> _Task directions_:
Please answer these from the passage below on Python's hash() function, marking your answers (a), (b) and (c).
(a) What value did the writer first give for hash(-1), and what value did the interviewer's demonstration show?
(b) What range of small integers does Python store, according to the passage?
(c) What does the is operator check?

:: Passage shown ::

Once, during a job interview, I was asked a very obvious question:

Question:

What does hash() function output for the following values: 1, 0, -1, -2?

Confident in my knowledge and not expecting a trick, I answered daringly:

>>> hash(1)
1
>>> hash(0)
0
>>> hash(-1)
-1
>>> hash(-2)
-2

Oh, how wrong I was! My interviewer corrected me with a smile and demonstrated the unexpected result:

>>> hash(1)
1
>>> hash(0)
0
>>> hash(-1)
-2
>>> hash(-2)
-2

# in addition:
>>> hash(-1) == hash(-2)
True
>>> hash(-1) is hash(-2)
True

The world around me seemed to turn upside down. I even thought the interviewer was joking with me. But no, he was deadly serious. How is this possible? Let's see why hash(-1) and hash(-2) return the same value, -2.

Behind the scenes of hash(): Optimization and CPython

The point is that the behavior of hash() function for integers in Python (more precisely, in CPython implementation, which is the most common one) has its own specifics related to optimization. To understand the essence, we need to consider a few points.

1. Interning small integers

In an effort to be efficient, Python stores small integers in the range -5 to 256 inclusive. This means that for each integer in this range, only one object is created in memory. When you assign a value such as -1 to a variable, Python does not create a new object, but reuses the existing interned -1 object.

The is operator checks the identity of objects, that is, whether two variables refer to the same object in memory. Therefore, hash(-1) is hash(-2) returns True, because both calls to hash() return the same interned object -2.

2. Hash function for integers in CPython

CPython's implementation of the hash function for integers is defined so that hash(x) == x for all integers except -1. An exception is made for -1: hash(-1) == -2.

:::
:: Extracted data ::

r2SCAN+U gives BaPuO4(OH)·H2O (space group P-1) a Pu spin moment magnitude (with SOC) of 0.93 μB. r2SCAN+rVV10 gives Tl2UCl4F2 (space group C2/m) a U spin moment magnitude (with SOC) of 1.48 μB. r2SCAN+U gives LiTl2PuBr6 (space group P21/c) a Pu spin moment magnitude (with SOC) of 4.64 μB and a total spin moment (SOC included) of 4.85 μB per formula unit. r²SCAN predicts that AgPt(PO4)2 (space group P-1) has an Ag spin moment magnitude (with SOC) of 0.22 μB and a total spin moment (SOC included) of 0.88 μB per formula unit. r2SCAN+U gives LiPbPuO5 (space group C2/c) a Pu spin moment magnitude (with SOC) of 1.02 μB. r2SCAN+rVV10 predicts that Cs3Ce2SnS6 (space group C2/m) has a Ce spin moment magnitude (with SOC) of 0.55 μB. r2SCAN+rVV10 gives Ag5HgCl12 (space group P-1) an Ag spin moment magnitude (with SOC) of 0.38 μB. r2SCAN+rVV10 gives Rb2Pd4U6Se17 (space group P4/mnc) a U spin moment magnitude (with SOC) of 1.82 μB and a total spin moment (SOC included) of 11.37 μB per formula unit. r²SCAN gives Yb2Cr2C3 (space group C2/m) a Cr spin moment magnitude (with SOC) of 0.68 μB. r²SCAN predicts that Ti4NbBi4 (space group I4/m) has a Ti spin moment magnitude (with SOC) of 0.45 μB, a Nb spin moment magnitude (with SOC) of 0.21 μB and a total spin moment (SOC included) of 1.89 μB per formula unit. r2SCAN+rVV10 gives Pu2OBr8 (space group Immm) a Pu spin moment magnitude (with SOC) of 2.77 μB. r²SCAN predicts that Eu2TaN3 (space group Cmc21) has a Eu spin moment magnitude (with SOC) of 6.57 μB and a total spin moment (SOC included) of 13.95 μB per formula unit. r²SCAN predicts that Ce2AcNpO8 (space group Pmmm) has a Np spin moment magnitude (with SOC) of 1.67 μB. r2SCAN+rVV10 gives SnV4Te8 (space group F-43m) a Te spin moment magnitude (with SOC) of 0.13 μB and a total spin moment (SOC included) of 7.80 μB per formula unit. r2SCAN+rVV10 gives Ag3NpI8 (space group R-3m) a Np spin moment magnitude (with SOC) of 3.02 μB, an I spin moment magnitude (with SOC) of 0.09 μB and a total spin moment (SOC included) of 2.12 μB per formula unit. r²SCAN predicts that LiAmS2 (space group R-3m) has an Am spin moment magnitude (with SOC) of 5.66 μB and a total spin moment (SOC included) of 5.84 μB per formula unit.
[DFT-r2SCAN] hexagonal titanium diboride: volumetric heat capacity at 298 K in the harmonic approximation (r2SCAN) = 2.81 MJ/(m³·K)
[derived from harmonic phonons (r2SCAN, with PBEsol+U's Born charges)] triclinic Li3FeMoO5 in P1: volumetric heat capacity at 298 K in the harmonic approximation (r2SCAN) = 3.54 MJ/(m³·K)
[DFT-r2SCAN] MgBe2N2 in P-3m1: volumetric heat capacity at 298 K in the harmonic approximation (r2SCAN) = 3.09 MJ/(m³·K)
[DFT-r2SCAN] tetragonal Li2CaF4 in I4/mmm: volumetric heat capacity at 298 K in the harmonic approximation (r2SCAN) = 3.29 MJ/(m³·K)
[DFT-r2SCAN] orthorhombic Li8Ca3MgF16 in Pmm2: volumetric heat capacity at 298 K in the harmonic approximation (r2SCAN) = 3.31 MJ/(m³·K)
[DFT-r2SCAN] alpha-LiGaO2 in R-3m: volumetric heat capacity at 298 K in the harmonic approximation (r2SCAN) = 3.56 MJ/(m³·K)
[derived from harmonic phonons (r2SCAN, with PBEsol's Born charges)] orthorhombic LiCuF4 in Cmmm: volumetric heat capacity at 298 K in the harmonic approximation (r2SCAN) = 3.26 MJ/(m³·K)
[DFT-r2SCAN] rhombohedral BeGeF6 in R-3: volumetric heat capacity at 298 K in the harmonic approximation (r2SCAN) = 3.25 MJ/(m³·K)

:::

> _Written answer_:
(a) The writer first gave -1; the interviewer's demonstration showed -2.
(b) -5 to 256 inclusive.
(c) The identity of objects, that is, whether two variables refer to the same object in memory.